Excerpt provided.
Senators: ICE Should Stop ‘Orwellian Data Gathering’

WASHINGTON — Senators are urging the U.S. Immigration and Customs Enforcement to shut down its “Orwellian data-gathering efforts,” according to a letter sent by Sens. Ed Markey, D-Mass., and Ron Wyden, D-Ore., Tuesday.
The senators reference multiple reports, including one published by Georgetown Law’s Center on Privacy and Technology, detailing how the law enforcement agency buys publicly available data from data brokers to combine it with other databases. The report stated ICE has access to 75% of drivers’ licenses and has scanned the photo of a third of adults using that information.
The information gathered is on residents with all types of immigration status ranging from natural-born Americans to undocumented migrants. The agency has used this information to track and deport these undocumented individuals, according to Georgetown Law Center’s report.
The agency “indiscriminately collect(s) far too much data on far too many individuals,” the Democratic senators wrote to Acting Director Tae D. Johnson.
They laid out reports of how a vast amount of information the agency uses is gathered without knowledge from those put into the database, and even some of the entities giving information to the agency.
The state of Maryland was one of those entities giving its drivers license database to the agency, unknowingly allowing the agency to deport its residents who had legally obtained driver’s licenses.
The Georgetown Law report cites the 2020 arrest of José Santos Quintero Hernandez of Rockville, Maryland, who was picked up to be deported. The Maryland resident lived in the D.C. suburbs for about 17 years with his wife and five children without any interaction with law enforcement. And after the state approved undocumented immigrants could apply for a drivers’ license, he did.

Task prompt.
Use the article on the senators' letter about ICE data gathering to answer these questions.
1. Which two senators sent the letter?
2. According to the Georgetown Law report, what percentage of drivers' licenses does ICE have access to?
3. In what year was José Santos Quintero Hernandez arrested?

Recorded information.
6.14], [-1.941, 5.779, 7.438], [-5.768, 5.797, 7.491], [-5.782, 9.555, 7.52], [-1.91, 1.917, 7.526], [-1.951, 7.688, 8.804], [1.948, 3.775, 8.905], [-1.958, 3.883, 8.898], [-5.724, 7.657, 8.965], [-0.097, 5.493, 9.256], [-3.77, 10.648, 10.169], [-3.951, 4.293, 10.145], [-3.715, 8.111, 10.303], [0.127, 3.473, 10.559], [-0.62, 1.216, 10.726], [-2.384, 2.907, 11.234], [-5.863, 8.876, 11.43], [-4.798, 6.188, 11.243], [-1.783, 5.925, 12.016], [1.404, 4.306, 12.434], [-3.229, 9.24, 12.534], [-0.271, 2.185, 12.924], [-6.641, 7.707, 13.435], [-1.012, 8.818, 13.377], [2.436, 2.373, 13.509], [-2.818, 2.76, 13.686], [-4.332, 7.189, 14.003], [3.0, 4.235, 14.917], [-3.094, 4.846, 15.026], [-1.348, 6.918, 14.825], [-5.841, 9.004, 15.518], [-0.145, 3.851, 15.214], [1.196, 6.188, 16.156], [-2.708, 9.697, 16.112], [-3.646, 7.044, 16.693], [1.802, 3.558, 17.277], [-0.231, 1.708, 17.305], [-0.757, 7.607, 17.5], [-5.479, 8.698, 18.28], [-1.979, 4.995, 18.255], [1.397, 5.86, 18.955], [-4.784, 6.056, 19.016], [-2.949, 8.082, 19.234], [0.353, 3.139, 19.555]]}, "structure_relaxed_in_r2scan": {"lattice_angstrom": [[3.846, 3.846, 0.0], [-7.693, 7.693, 0.0], [-1.662, -1.914, 34.223]], "species": ["La", "Pd", "Si", "Si", "Pd", "Pd", "Pd", "La", "La", "Pd", "Si", "Si", "Pd", "Si", "Pd", "Pd", "Pd", "Pd", "Si", "Si", "Si", "Si", "Si", "Si", "Si", "Si", "Si", "Si", "Si", "Si", "Si", "Si", "Si", "Si", "Si", "Si", "Si", "Si", "Si", "Si", "Si", "Si", "Si", "Si", "Si", "Si", "Si", "Si", "Si", "Si", "Si", "Si", "Si", "Si", "Si", "Si", "Si", "Si", "Si", "Si", "Si", "Si", "Si", "Si", "Si", "Si", "Si", "Si", "Si", "Si", "Si", "Si", "Si", "Si", "Pd", "Pd", "Si", "Si", "Si", "Si", "Pd", "Pd", "Pd", "La", "Pd", "Pd", "Pd", "Si", "Si", "Si", "Si", "Pd", "Pd", "Pd", "Pd", "Pd", "La", "Pd", "La", "Pd", "Pd", "Pd", "Pd", "Pd", "La", "Pd", "Pd", "Pd", "Pd"], "cartesian_positions_angstrom": [[-6.189, 9.169, -14.82], [-2.818, 5.504, -13.874], [-3.247, 9.89, -13.674], [-2.231, 3.277, -13.383], [0.051, 2.741, -12.768], [-0.082, 5.448, -12.878], [-4.33, 7.813, -12.713], [-1.38, 7.8, -12.084], [2.542, 4.177, -11.872], [-2.042, 4.417, -11.25], [-6.139, 6.753, -11.421], [-6.196, 9.072, -11.26], [-3.983, 6.196, -10.351], [0.067, 5.307, -10.387], [-3.917, 9.174, -10.333], [-0.011, 2.865, -9.992], [-0.056, 7.413, -9.218], [0.08, 0.186, -9.188], [-2.014, 5.755, -8.995], [1.939, 5.751, -8.897], [-5.825, 5.805, -8.894], [1.95, 1.99, -8.804], [-1.872, 3.887, -7.53], [-1.962, 7.701, -7.55], [-5.729, 7.703, -7.474], [1.924, 3.899, -7.442], [0.021, 0.007, -6.096], [-0.011, 3.849, -6.101], [0.003, 7.699, -6.152], [-3.825, 7.691, -6.116], [0.0, 1.923, -4.76], [0.0, 5.77, -4.76], [-3.846, 5.77, -4.76], [-3.846, 9.616, -4.76], [-5.77, 5.77, -3.4], [1.923, 1.923, -3.4], [-1.923, 1.923,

Response box.
1. Ed Markey and Ron Wyden
2. 75%
3. 2020